How I wish I could upvote that 100 times. Closed hardware is the biggest barrier to Android updates and alternative "ROM"s - look at devices like the Galaxy Y S5360 with the Broadcom BCM21553 chipset - which doesn't have an updated BLOB so no chance of Cyangenmod running on it - even if it did have enough memory.

1
1
Silver badge

Re: love to know what carrier-specific updating actually needs to be done.

If I were a betting man I'd put half a month's salary on there not being much. However,...

The carrier probably still needs to do the testing for purposes of liability insurance(s). At that point both Samsung and the punter are at the mercy of the resource allocation from the carrier.

0
0
Anonymous Coward

HTC - Hardware Technology Challenging

I was pleasantly surprised when my HTC One XL upgraded itself from Android 4.0.1 to 4.3 recently, as most handset makers don't seem to bother, and just use the newer OS as a carrot to persuade customers to buy a new phone. So kudos to HTC.

The only thing I would say to them is get rid of those awful adverts with Robert Downey Jnr and try sell the phone on its own merits instead.

4
2

Re: HTC - Hardware Technology Challenging

Heh, I am actively resisting the update on my HTC One X.

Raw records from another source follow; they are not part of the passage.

O 5.258 6.31 14.463
Si 0.894 10.053 14.601
Si 5.429 0.983 14.723
Si 9.188 3.664 14.721
O 4.009 1.696 15.044
O 2.267 6.536 15.102
O 10.775 10.941 15.369
O 8.476 2.431 15.521
Si 9.239 10.417 15.498
Si 8.053 7.749 15.581
O 1.427 8.942 15.626
O 1.583 2.659 15.694
O 4.014 8.352 15.689
Si 5.23 7.298 15.8
O 9.223 8.825 15.84
O 9.955 4.495 15.921
Si 2.508 7.842 16.04
O 6.259 1.145 16.105
Si 3.096 2.487 16.104
O 6.56 8.141 16.079
O 3.879 4.011 16.193
O 8.421 6.447 16.428
Si 7.74 1.505 16.625
O 8.585 0.145 16.764
O 4.9 6.28 17.017
Si 9.445 5.428 17.145
Si 4.732 4.739 17.426
O 3.13 1.87 17.581
O 6.164 4.061 17.578
O 2.41 7.599 17.614
O 7.711 2.118 18.115
O 10.538 6.226 18.054
O 8.639 4.573 18.246
O 0.725 0.754 18.392
Si 7.388 3.627 18.56
Si 2.013 1.734 18.735
O 3.907 4.593 18.784
O 1.413 3.162 19.201
Si 2.529 7.894 19.191
O 9.887 9.745 19.259
O 2.98 9.406 19.529
Si 10.851 0.035 19.569
Si 10.812 6.52 19.646
O 1.102 7.477 19.806
O 2.906 1.056 19.905
O 3.641 6.96 19.867
O 7.051 3.736 20.116
Si 3.812 5.403 20.194
O 9.908 1.114 20.349
O 0.055 5.089 20.397
O 9.643 7.392 20.383
Si 2.563 10.611 20.535
Si 1.214 3.965 20.597
Si 9.279 8.961 20.591
O 0.965 10.536 20.649
O 2.576 4.752 20.99
O 5.167 5.324 21.021
O 7.688 9.045 20.956
Si 6.412 4.406 21.439
O 0.959 2.842 21.738
Si 9.402 0.565 21.8
O 9.821 9.947 21.827
O 7.78 0.528 21.911
O 3.208 10.571 21.985
O 7.434 5.353 22.216
Si 7.24 10.003 22.221
O 5.834 3.186 22.313
O 5.647 9.886 22.319
O 10.063 1.487 22.946
Si 4.403 10.606 23.045
Si 0.484 2.252 23.162
O 8.816 7.384 23.315
O 9.704 5 23.37
O 4.897 1.064 23.523
Si 8.313 5.84 23.482
Si 5.309 2.604 23.696
O 7.849 9.704 23.703
O 1.413 1.214 24.019
O 3.96 3.361 24.236
O 0.526 3.477 24.203
O 1.009 6.003 24.288
Si 8.896 8.637 24.345
O 3.847 9.851 24.345
Si 10.841 4.896 24.483
O 6.478 2.834 24.804
O 10.335 9.143 24.799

I got a Samsung Galaxy III, but it didn't work with my car's bluetooth handsfree (which had worked with the previous 6 phones), so I changed it for the One X, which also didn't work with the handsfree. A couple of months later, the One X got an OTA update and now half works ( You have to switch it on, wait to pair, switch it off, switch it on again and it pairs on the second try ) with the handsfree.

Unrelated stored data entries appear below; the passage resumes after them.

Relaxed structures: R-3m As(0001) on C2/m AlNbO4(20-1)

7 cells of As(0001) on 3 of AlNbO4(20-1), with [1-210] along [010]; the film is strained by −0.3% and −3.0% in the plane and +3.7% along its normal. The learned potential PET-MAD placed the film on the substrate, for up to three pairs of terminations. DFT then relaxed up to 6 Å on each side of the interface, with the rest of the substrate held and the rest of the film rigid, and the same atoms of each slab alone.

The interface (Al24As56Nb24O96), relaxed in r2SCAN+rVV10:
200
Lattice="3.7549 0 0 -1.8774 22.1509 0 0 0 50.4" pbc="T T F"
O 0.001 5.112 6.807
O 1.878 12.496 6.807
O 0.001 19.879 6.807
Nb 1.879 5.038 7.527
Nb 0.001 12.422 7.527
Nb 1.879 19.805 7.527
O 1.877 3.496 8.423
O 0 10.88 8.423
O 1.877 18.263 8.423
O 1.874 6.371 8.689
O -0.003 13.755 8.689
O 1.874 21.138 8.689
O 0 1.669 9.356
O 1.877 9.052 9.356
O 0 16.436 9.356
Al 1.877 2.072 9.576
Al 0 9.456 9.576
Al 1.877 16.839 9.576
Al 0.001 0.053 10.256
Al 1.879 7.437 10.256
Al 0.001 14.821 10.256
O 1.878 0.377 10.455
O 0 7.761 10.455
O 1.878 15.144 10.455
O 1.877 2.94 11.164
O 1.877 5.833 11.209
O 0 10.323 11.164
O -0.001 13.217 11.209
O 1.877 17.707 11.164
O 1.877 20.6 11.209
O 0 0.974 12.047
O 1.877 8.357 12.047
O 0 15.741 12.047
Nb 1.878 4.42 12.305
Nb 0 11.804 12.305
Nb 1.878 19.187 12.305
Nb 1.877 1.071 12.596
Nb 0 8.455 12.596
Nb 1.877 15.838 12.596
O 0 4.503 12.866
O 1.877 11.887 12.866
O 0 19.27 12.866
O 1.877 2.557 13.723
O 0 7.04 13.693
O 0 9.941 13.723
O 1.877 14.423 13.693
O 1.877 17.324 13.723
O 0 21.807 13.693
O 1.877 5.062 14.396
O 0 12.446 14.396
O 1.877 19.829 14.396
Al 0 5.431 14.572
Al 1.877 12.815 14.572
Al 0 20.198 14.572
Al 1.877 3.363 15.38
Al 0 10.747 15.38
Al 1.877 18.131 15.38
O 0 3.732 15.556
O 1.877 11.116 15.556
O 0 18.499 15.556
O 0 6.237 16.229
O 1.877 13.621 16.229
O 0 21.004 16.229
O 1.877 1.754 16.258
O 0 9.138 16.258
O 1.877 16.522 16.258
O 1.877 4.29 17.087
O 0 11.674 17.087
O 1.877 19.058 17.087
Nb 1.877 0.342 17.362
Nb 0 7.725 17.362
Nb 1.877 15.109 17.362
Nb 0 4.408 17.639
Nb 1.877 11.792 17.639
Nb 0 19.175 17.639
O 0 0.459 17.914
O 1.877 7.843 17.914
O 0 15.226 17.914
O 0 2.995 18.743
O 1.877 10.379 18.743
O 0 17.762 18.743
O 0 5.896 18.772
O 1.877 13.28 18.772
O 0 20.663 18.772
O 1.877 1.018 19.445
O 0 8.401 19.445
O 1.877 15.785 19.445
Al 0 1.386 19.621
Al 1.877 8.77 19.621
Al 0 16.154 19.621
Al 0 6.702 20.429
Al 1.877 14.086 20.429
Al 0 21.47 20.429
O 1.877 7.071 20.605
O 0 14.455 20.605
O 1.877 21.839 20.605
O 0 2.193 21.279
O 0 5.094 21.308
O 1.877 9.576 21.279
O 1.877 12.477 21.308
O 0 16.96 21.279
O 0 19.861 21.308
O 1.878 0.245 22.133
O 0.002 7.629 22.132
O 1.875 15.014 22.132
Nb 0.02 3.682 22.408
Nb 1.846 11.067 22.411
Nb 0.017 18.449 22.41
Nb 0.001 0.346 22.684
Nb 1.879 7.732 22.683
Nb -0.002 15.112 22.684
O 1.899 3.79 22.951
O -0.033 11.168 22.954
O 1.895 18.556 22.953
O 0.027 1.827 23.832
O 1.905 6.313 23.772
O 1.847 9.205 23.838
O -0.017 13.687 23.762
O 0.008 16.587 23.84
O 1.87 21.081 23.776
O 0.035 4.391 24.516
O 1.828 11.766 24.525
O 0.022 19.152 24.518
Al 1.909 4.715 24.722
Al -0.052 12.094 24.737
Al 1.907 19.481 24.732
Al 0.059 2.7 25.418
Al 1.822 10.072 25.429
Al 0.006 17.463 25.425
O 1.941 3.111 25.638
O -0.055 10.48 25.644
O 1.879 17.873 25.645
O 1.772 5.764 26.289
O -0.127 13.165 26.279
O -1.624 20.531 26.287
O 0.212 1.292 26.565
O 1.759 8.656 26.587
O -0.072 16.064 26.599
Nb -1.546 21.883 27.431
Nb 1.716 7.091 27.455
Nb -0.141 14.495 27.452
O -0.184 7.063 28.134
O 1.713 14.369 28.101
O 0.373 21.834 28.079
As 3.029 2.707 30.138
As 1.34 5.875 30.228
As -0.607 9.135 30.284
As 1.131 18.57 30.257
As 1.241 12.196 30.447
As -0.561 15.336 30.438
As -0.964 21.663 30.432
As 1.112 1.732 31.544
As 3.188 4.804 31.505
As 1.271 7.999 31.555
As -0.711 17.531 31.607
As 0.938 20.606 31.715
As -0.635 11.141 31.777
As 1.316 14.319 31.759
As 3.072 0.633 34.411
As 1.2 3.795 34.416
As 3.07 6.961 34.415
As 1.192 10.118 34.415
As -0.679 13.286 34.419
As 1.191 16.457 34.415
As -0.698 19.611 34.423
As 3.068 2.748 35.728
As 1.191 5.912 35.728
As -0.687 9.077 35.728
As 1.191 12.241 35.728
As -0.687 15.405 35.728
As 1.191 18.57 35.728
As -0.687 21.734 35.728
As 1.192 1.682 38.13
As 3.069 4.846 38.13
As 1.192 8.011 38.13
As -0.686 11.175 38.13
As 1.192 14.339 38.13
As -0.686 17.504 38.13
As 1.192 20.668 38.13
As 3.069 0.643 39.441
As 1.192 3.808 39.441
As 3.069 6.972 39.441
As 1.192 10.137 39.441
As -0.686 13.301 39.441
As 1.192 16.465 39.441
As -0.686 19.63 39.441
As 3.07 2.819 42.27
As 1.193 5.983 42.27
As -0.684 9.148 42.27
As 1.193 12.312 42.27
As -0.684 15.477 42.27
As 1.193 18.641 42.27
As -0.684 21.806 42.27
As 1.191 1.776 43.593
As 3.068 4.941 43.593
As 1.191 8.105 43.593
As -0.687 11.27 43.593
As 1.191 14.434 43.593
As -0.687 17.599 43.593
As 1.191 20.763 43.593

The strained slab of R-3m As(0001) alone (As56), relaxed in r2SCAN+rVV10:
56
Lattice="3.7549 0 0 -1.8774 22.1509 0 0 0 26.88" pbc="T T F"
As 3.086 2.706 6.797
As 1.208 5.871 6.797
As -0.669 9.036 6.797
As 1.209 12.2 6.798
As -0.669 15.364 6.797
As 1.208 18.529 6.797
As -0.669 21.693 6.797
As 1.207 1.657 8.129
As 3.084 4.821 8.129
As 1.208 7.985 8.129
As -0.67 11.15 8.129
As 1.208 14.315 8.129
As -0.67 17.479 8.128
As 1.207 20.643 8.129
As 3.086 0.659 10.912
As 1.208 3.824 10.913
As 3.086 6.988 10.913
As 1.208 10.153 10.913
As -0.669 13.317 10.913
As 1.208 16.481 10.913
As -0.669 19.646 10.913
As 3.084 2.777 12.225
As 1.206 5.941 12.225
As -0.671 9.106 12.225
As 1.207 12.27 12.225
As -0.671 15.434 12.225
As 1.207 18.599 12.225
As -0.671 21.763 12.225
As 1.207 1.711 14.628
As 3.085 4.875 14.628
As 1.208 8.04 14.628
As -0.67 11.204 14.628
As 1.207 14.368 14.628
As -0.67 17.533 14.628
As 1.207 20.697 14.628
As 3.085 0.672 15.938
As 1.207 3.837 15.938
As 3.085 7.001 15.938
As 1.208 10.166 15.938
As -0.67 13.33 15.938
As 1.207 16.494 15.938
As -0.67 19.659 15.938
As 3.086 2.848 18.768
As 1.209 6.012 18.768
As -0.669 9.177 18.768
As 1.209 12.341 18.768
As -0.669 15.506 18.768
As 1.209 18.67 18.768
As -0.669 21.835 18.768
As 1.206 1.805 20.091
As 3.084 4.97 20.091
As 1.206 8.134 20.091
As -0.671 11.299 20.091
As 1.206 14.463 20.091
As -0.671 17.628 20.091
As 1.207 20.792 20.091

I daren't let it update again as it might stop working again.

Serves me right for paying good money for non-Free technology.

1
1

Re: HTC - Hardware Technology Challenging

The issue is probably with the car kit.

2
0
kbb

What's missing...

...is a timeline. How long, for example, does it takes to incorporate Sense™ vs. the other steps?

5
0
Bronze badge
Stop

Thats pretty much what I expected.

I have no horse in this race, but given androids ubiquity, if the public percieves HTC to be lagging with it's updates I'd assume that's because they're comparing it with other manufacturers handsets on their chosen carrier rather than that they're a moany old lot that don't understand how many steps are involved.

This is the second 'eating out of the hand that feeds us' article I've read today btw, the other one was Microsoft pulling Nokia maps from their competitor because 'mumble UI mumble degraded mumble' and certianly not for any other reason.

Please don't let this become a trend.

Yours sincerely,

Jubs

5
0
Bronze badge

blame linux?

Don't get me wrong I've been a linux user for about 16 years now, and linux on the desktop for at least 12 of those.. but I suspect a decent part of the problem is changing(breaking) the driver interfaces in the kernels as they come out significantly increasing the amount of work required to support a new android, instead of just dropping the older binary code on top of the newer kernel. Hard core open source folks say just release the source, a lot of times that is not feasible(and even with source it only solves part of the problem).

*I am not complaining* (learned to live with it), I've been an android user for almost 5 days now (WebOS before that). But I do believe it was a sufficiently large contributor for linux never making any inroads on desktop market share (because you really had to rely on drivers that came with the distribution - and distributions for the most part seemed bad about back porting driver updates to support new hardware). Their "solution" is to upgrade to a newer distro (and take other downsides that may come with that, all I want is a newer driver). For me it's not a big deal I just compile the driver(s) myself. Obviously that doesn't work for a normal user :)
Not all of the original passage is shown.